Re: [HACKERS] Archiver not exiting upon crash

Jeff Janes Wed, 23 May 2012 13:34:54 -0700

On Wed, May 23, 2012 at 1:10 PM, Tom Lane <[email protected]> wrote:
> Jeff Janes <[email protected]> writes:
>> It looks to me like the SIGQUIT from the postmaster is simply getting
>> lost.  And from what little I understand of signal handling, this is a
>> known race with system(3).  The archive_command, child of archiver,
>> exits before it can receive the signal sent to the entire archiver
>> process group, so it doesn't set its exit status to show it was
>> signalled.  But the signal sent directly to the archiver reaches it
>> while it is still ignoring SIGQUITs.
>
> Ugh.
>
>> If the SIGQUIT is getting lost in a race, could it just be blocked
>> during the system(3) call?
>> I don't know what happens if you call system(3) with SIGQUIT being blocked.
>
> On my machine, man system(3) saith:
>
>     system() ignores the SIGINT and SIGQUIT signals, and blocks the
>     SIGCHLD signal, while waiting for the command to terminate.  If this
>     might cause the application to miss a signal that would have killed
>     it, the application should examine the return value from system() and
>     take whatever action is appropriate to the application if the command
>     terminated due to receipt of a signal.
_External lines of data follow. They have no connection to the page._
Formula, Symmetry, Case, Functional, Remark, Result
AgS, C2/m, -, ML-r2SCAN+rVV10, -, estimated band gap 0.0 eV
HfSc4C4, "P3m1, No. 156", -, ML-DFT (r2SCAN), -, formation energy -0.6 eV atom⁻¹
Cd9In14GeS32, C2/m, -, "ML-HSE06, on the structure from r2SCAN+rVV10", -, high-frequency dielectric constant (HSE06) 6.5
interface of Al0.5Ga0.5As0.5Sb0.5 with InAs (substrate: InP(001)), -, -, ML-HSE06 with spin–orbit coupling, this method failed a lab check, CBO (second layer − the first layer) -1.1 eV
Ti18C15N, C2/m, (20-1) surface, ML-DFT (r2SCAN), -, work function φ 4.2 eV
Ba2Al2O5, "Cm, No. 8", -, ML-DFT (r2SCAN), -, optical dielectric constant calculated with r2SCAN 3.2
Ca3La2Pd5Se4, "P6_422, No. 181", -, ML-DFT (r2SCAN), -, estimated band gap 0.0 eV
Ta3In5Ga3Pb, P63/mcm, -, ML-r2SCAN+rVV10, -, formation energy 0.0 eV atom⁻¹
LuMgGaS4, "Imma, No. 74", T = 300 K, ML-r2SCAN+rVV10, -, lattice contribution to thermal conductivity in the isotopically pure limit 7 W m⁻¹ K⁻¹
Sr2SbO3(PO4), "Aea2, No. 41", -, ML-DFT (r2SCAN), without LO-TO splitting, ω_max(Γ) 1063 cm^-1
BaTa2O6 (barium metatantalate), "Pbam, No. 55", F_O, ML-r2SCAN with HSE06 band edges, further charges may be stable, charge-state transition level (+/0) referenced to the VBM 4.3 eV
La3V, "Pnma, No. 62", -, ML-DFT (r2SCAN), -, estimated band gap 0.0 eV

ML estimates (not calculations).

We ran ML-DFT (r2SCAN) on a Ce<sub>9</sub>GaN<sub>9</sub>(010) slab [P-1, #2] and found that its H adsorption energy (r2SCAN) is -0.61 eV. We ran an ML model of the study of adsorption in HSE06+D4 (starting from r2SCAN's structures) on a Ti<sub>26</sub>Li<sub>2</sub>GeO<sub>51</sub>(001) slab [P1, #1] and found that its adsorption energy ΔE_H calculated with HSE06+D4 is -0.35 eV. When the (101) surface of Ca8BiSb5 [I-4] is calculated with an ML model of the study of adsorption in HSE06 (starting from r2SCAN's structures), the adsorption energy E<sub>ads</sub> of O at the HSE06 level is -0.71 eV. We ran ML-RPBE on a Pb<sub>3</sub>GeTe<sub>2</sub>(010) slab [P-1, #2] and found that its O adsorption energy (RPBE) is 1.13 eV. We ran ML-RPBE on a PtNi<sub>2</sub>Sb(111) slab [P4/mmm, #123] and found that its CO adsorption energy using the revised PBE functional of Hammer, Hansen and Nørskov is -1.31 eV. When a Ge<sub>3</sub>Co<sub>4</sub>Pd(100) slab [P4/mmm, #123] is calculated with an ML model of the study of adsorption in HSE06 (starting from r2SCAN's structures), the adsorption energy E<sub>ads</sub> of H at the HSE06 level is -0.56 eV. When a Mg<sub>6</sub>GeO<sub>8</sub>(331) slab [Fm-3m, #225] is calculated with an ML model of the study of adsorption in HSE06 (starting from r2SCAN's structures), the HSE06 adsorption energy of NH<sub>3</sub> is -1.59 eV. We ran an ML model of the study of adsorption in HSE06+D4 (starting from r2SCAN's structures) on a Pt<sub>3</sub>In(10-10) slab [P6<sub>3</sub>/mmc, #194] and found that its OH adsorption energy (HSE06+D4) is 0.54 eV.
formula & symmetry & method & result \\
\hline
VS$_2$/ML GaS contact & - & ML-r2SCAN+rVV10 & unrelaxed work of adhesion 0.3 J m⁻² \\
Sr2F5 & Ibam & ML-r2SCAN+rVV10 & bulk modulus K 80 GPa \\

# Values estimated by a neural network for possibly hypothetical materials

At the ML-r²SCAN+rVV10 with HSE06 band edges level, the cubic CdSe(110)/AgAlO2(10-10) heterojunction shows a valence offset (film less substrate) of 0.79 eV.
At the ML-r²SCAN+rVV10 with HSE06 band edges level, the monoclinic Al2O3(100)/KCl(100) heterojunction shows a valence offset (film less substrate) of -0.16 eV.
At the ML-r²SCAN+rVV10 with HSE06 band edges level, R-3m NaInSe2(01-12) on R-3m SnSb2Te4(0001), fit 2 shows a valence offset (film less substrate) of -1.67 eV.
At the ML-r²SCAN+rVV10 with HSE06 band edges level, the InNbO4(110)/NaCl(110) heterojunction shows a valence offset (film less substrate) of 0.03 eV.
At the ML-r²SCAN+rVV10 with HSE06 band edges level, R-3 MgTiO3(0001) on R-3m Bi2Te2Se(0001) shows a valence offset (film less substrate) of -1.37 eV.
According to ML-r²SCAN+rVV10 with HSE06 band edges, the hexagonal MoS2(0001)/CaAl4O7(100) heterojunction has a valence offset (film less substrate) of 1.37 eV.
According to ML-r²SCAN+rVV10 with HSE06 band edges, the tetragonal GeO2(100)/Cu2ZnSiTe4(001) heterojunction has a valence offset (film less substrate) of -3.73 eV.
According to ML-r²SCAN+rVV10 with HSE06 band edges, the Y3TaO7(010)/ThNiSn(100) heterojunction has a valence offset (film less substrate) of -3.56 eV.
According to ML-r²SCAN+rVV10 with HSE06 band edges, the GeSe(100)/Cs2HgO2(110) heterojunction has a valence offset (film less substrate) of 1.46 eV.
At the ML-r²SCAN+rVV10 with HSE06 band edges level, the VFeSb(110)/rhombohedral Ga2O3(0001) heterojunction shows a valence offset (film less substrate) of 3.10 eV.
At the ML-r²SCAN+rVV10 with HSE06 band edges level, the Lu2WO6(100)/triclinic HfZrO4(001) [baddeleyite (001)] heterojunction shows a valence offset (film less substrate) of -0.40 eV.
According to ML-r²SCAN+rVV10 with HSE06 band edges, the NaCl(100)/Lu2SiO5(10-1) heterojunction has a valence offset (film less substrate) of -0.37 eV.
According to ML-r²SCAN+rVV10 with HSE06 band edges, the YF3(111)/Ge2ON2(110) heterojunction has a valence offset (film less substrate) of -3.43 eV.
According to ML-r²SCAN+rVV10 with HSE06 band edges, the ZnF2(110)/PbS(100) heterojunction has a valence offset (film less substrate) of -5.02 eV.
According to ML-r²SCAN+rVV10 with HSE06 band edges, P-3m1 Ba3MgNb2O9(0001) on P3221 SiO2(10-11), fit 3 has a valence offset (film less substrate) of 3.04 eV.
According to ML-r²SCAN+rVV10 with HSE06 band edges, P21/m ZrSe3(001) on I4/mmm Sr2ZnN2(001) has a valence offset (film less substrate) of -0.36 eV.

{"formula": "Ca4Be2B2As3N3", "sg": "P21, #4", "xc": "ML-r2SCAN", "cohesive energy of the solid [eV per atom]": 4.90}
{"formula": "Cu2AgAlS4", "sg": "I-42m, #121", "xc": "ML-r2SCAN", "cohesive energy of the solid [eV per atom]": 3.83}
{"formula": "BaLa9As8SeS", "sg": "Cm, #8", "xc": "ML-r²SCAN+rVV10", "cohesive energy of the solid [eV per atom]": 5.48}
{"formula": "Rb5GeO3(HfH)(HfH2)", "sg": "Pc", "xc": "ML-r2SCAN", "cohesive energy of the solid [eV per atom]": 3.86}
{"formula": "Cs3Sr8Ga3H17N3", "sg": "P3m1, #156", "xc": "ML-r2SCAN", "cohesive energy of the solid [eV per atom]": 2.88}
{"formula": "C8H12CuN4O6V2", "sg": "P21/c", "xc": "ML-r²SCAN+rVV10", "cohesive energy of the solid [eV per atom]": 4.84}
{"formula": "Sr3Ca5TiCd14Te24", "sg": "Ima2", "xc": "ML-r²SCAN+rVV10", "cohesive energy of the solid [eV per atom]": 3.10}
{"formula": "Ba2CoPPd3C", "sg": "R3", "xc": "ML-r²SCAN+rVV10", "cohesive energy of the solid [eV per atom]": 4.76}
{"formula": "Os2NbZn", "sg": "Fm-3m", "xc": "ML-r²SCAN+rVV10", "cohesive energy of the solid [eV per atom]": 6.45}
{"formula": "Ca2ZnSb2", "sg": "Cm", "xc": "ML-r²SCAN+rVV10", "cohesive energy of the solid [eV per atom]": 3.29}
{"formula": "RbC2N2I3", "sg": "Pmmn, #59", "xc": "ML-r2SCAN", "cohesive energy of the solid [eV per atom]": 3.73}
{"formula": "CaIr2P2", "sg": "P-1", "xc": "ML-r²SCAN+rVV10", "cohesive energy of the solid [eV per atom]": 5.83}
{"formula": "Be5Sn2As", "sg": "I4/mcm", "xc": "ML-r2SCAN", "cohesive energy of the solid [eV per atom]": 3.28}
{"formula": "SrBiO2Cl", "sg": "Cmcm, #63", "xc": "ML-r2SCAN", "cohesive energy of the solid [eV per atom]": 4.46}
{"formula": "PbSiTe2", "sg": "Pm, #6", "xc": "ML-r²SCAN+rVV10", "cohesive energy of the solid [eV per atom]": 3.29}
{"formula": "Mo5O8", "sg": "P1", "xc": "ML-r2SCAN", "cohesive energy of the solid [eV per atom]": 5.78}
{"formula": "ErAu2InHf", "sg": "Pnma", "xc": "ML-r2SCAN", "cohesive energy of the solid [eV per atom]": 4.69}
{"formula": "Ta5Nb6Ga14Au2", "sg": "P-31m", "xc": "ML-r2SCAN", "cohesive energy of the solid [eV per atom]": 4.95}
{"formula": "Zr12V6FeMo2C6", "sg": "P-3m1, #164", "xc": "ML-r2SCAN", "cohesive energy of the solid [eV per atom]": 6.31}
{"formula": "Ti4AuAlN2", "sg": "Cc", "xc": "ML-r2SCAN", "cohesive energy of the solid [eV per atom]": 5.68}
{"formula": "ordered PtSn1.5Si0.5", "sg": "P-3m1, #164", "xc": "ML-r2SCAN", "cohesive energy of the solid [eV per atom]": 4.69}
{"formula": "Ca5SnGa2", "sg": "I4/mcm, #140", "xc": "ML-r2SCAN", "cohesive energy of the solid [eV per atom]": 2.96}
{"formula": "YVO2F", "sg": "P4mm, #99", "xc": "ML-r2SCAN", "cohesive energy of the solid [eV per atom]": 6.28}
{"formula": "Cu4Te5Ge", "sg": "P-62m, #189", "xc": "ML-r2SCAN", "cohesive energy of the solid [eV per atom]": 3.10}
Compound	Symmetry	Case	Method	Remark	Result
β-Co(100) contact on Cu<sub>2</sub>CdGeTe<sub>4</sub>(110)	-	-	ML-r2SCAN+rVV10 with HSE06 band edges	this method failed a lab check	electron barrier 0.25 eV
ZrSn<sub>3</sub>O<sub>8</sub>	Immm	hydrogen at an interstitial site	an ML model of the study of a defect (r2SCAN, against HSE06's band edges)	further charges may be stable	defect's formation energy in mid-gap, under the growth that favours it -0.30 eV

According to ML-r²SCAN, trigonal Ba-Fe-Ag compound Ba6FeAg (P-31c) (remark: probably metallic, and in good metals electrons carry most of the heat) has a κ_L,min of 0.20 W/mK.
According to ML-r2SCAN shifted to the HSE06 gap, TlPS3 (P21/c) has a photovoltaic efficiency limit of a 0.5 μm film from direct optical transitions of 2 %.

But what happens if the SIGQUIT is blocked before the system(3) is
invoked?  Does the ignore take precedence over the block, or does the
block take precedence over the ignore, and so the signal is still
waiting once the block is reversed after the system(3) is over?  I
could write a test program to see, but that wouldn't be very good
evidence of the portability.

>
> Now, the code that directly calls system(), namely pgarch_archiveXlog(),
> knows this perfectly well, as per the comment at lines 590ff in HEAD.
> However, the code that *calls* it did not get the memo :-(, and appears
> to be willing to retry regardless.

But if the signal is lost, how could it know to do anything differently?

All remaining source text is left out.